1.     The weaver did not show me an example of the result from dyeing yarn with both blue and red dyes, and the colour that it yields is not clear to me. However, reviewing the cloths from the weaver’s area, I see a range from deep blue with a reddish-purple sheen, to a deep chocolate red. My awe for the prowess of the dyers explodes. The dyers knew how to create quite a variety of deep colours.  Evident in fig. 1 is the white of undyed yarn, the deep chocolate-red colour, and also bright red ikat. One question that comes up is whether the deep chocolate-red colour results just from bangkudu combined with the iron-rich mud and water (or perhaps tanin), or whether there is also indigo dye involved.  In fig. 2 a weaver in Porsea is holding up a lighter-coloured cloth of which the sides have a red/purple hue. Could this be the result of indigo dyeing with sigira that includes bangkudu? By combining blue and red by dyeing the yarn successively in these two colours followed by the mud bath, could the weaver achieve a whole gradient of colours along a blue – red – black spectrum? Deeper colours are produced by dipping the yarn in the dye over and over again. However, the elderly weaver told me that the dip in sigira was done only once. The proof would be in experimenting with the dye baths, or listening to elderly weavers – of which few, anymore, know the dyeing tradition.
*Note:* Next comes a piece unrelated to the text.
formula & space group & case & functional & result \\
\hline
CoSbO$_{3}$ & P4mm, no. 99 & -0.8% equibiaxial strain in (001) & rev-vdW-DF2 & maximum site-projected spin moment 2.518 μ_B; total energy per atom referenced to zero strain 1.276 meV per atom; avg. in-plane stress (+ = tension) -1.850 GPa \\
In$_{2}$ZnSiO$_{6}$ & R-3, no. 148 & +3% equibiaxial strain in (0001) & DFT-PBEsol & mean atomic volume 11.0 Å³/atom \\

None practise it anymore.

fig. 2. A weaver in Porsea holds up
the design type called  Antakantak

 

2.     Special, in this region, is red-dyed ikat patterning in indigo-dyed yarn. I don’t think that the weaver was describing how this was done because she didn’t mention ikat – except to say in passing that she had taught all of her daughters how to make ikat. To yield this result, the yarn would be dyed with indigo after the yarn was wrapped with ties to resist the dye. When the ties were removed and the yarn was dipped in the red or bangkudu dye, the spared bits would turn red (fig. 2) (see also Legacy in cloth, p. 305 Fig. Cat 5.6b). The question that arises here is whether the weaver would submerge even the blue parts of the yarn in the red dye, thus dyeing it both blue and red, or whether she would bind off the blue part? Given the colour variation in old cloths, they may have practised both strategies.

 

3.     How important and prevalent was the use of the iron-rich water when dyeing in this region? As the weaver mentioned, it would turn clothing yellow. Certainly, many red cloths from this region have a deep maroon-chocolate colour (fig. ) e.g. Legacy in cloth, p. 268, 278). This could be from tanins, but also from the iron in the water.

 

fig. 3 resist-dyed ends of the Sangkarsangkar ulos
I became very excited when the weaver remembered that a resist dye technique had been followed to make the ‘white ends of a cloth’. This is evident in fig. 3. It was also sometimes practised when making the most extraordinary cloth from the region, the Pinunsaan (Legacy in cloth p. 363), but also other weavings with white ends, such as the Simpar (p. 300 Legacy in cloth). However, I had never met a weaver who was familiar with the process. This weaver in SiLaen was able to let me know that the end (of the warp, not the whole cloth) was dibungkus or tied off using part (leaves?) of the banana tree. The reed-like sungkit could be used as well. It is easier just to sew a white piece of ulos onto the middle section to produce white ends in the cloth, and this is done in 'morden times'. It is unclear whether the resist dye technique was always practised in the past to achieve this design result. This would be consistent with the deep Batak conviction that the warp should not be broken, but rather continuous.

 

The weaver also remembered the use of hori, a nettle plant that Batak weavers used to make a coarse fabric. I had never been able to find first-hand information about the use of this fiber. The fibres, if anything like the nettles in the Northern hemisphere, were probably quite long. She mentioned that they were knotted (dipuduni) probably end to end to produce a long yarn, and then wound up using the spinning wheel. To my knowledge there is only one hori in a museum collection, a coarse and simple cloth.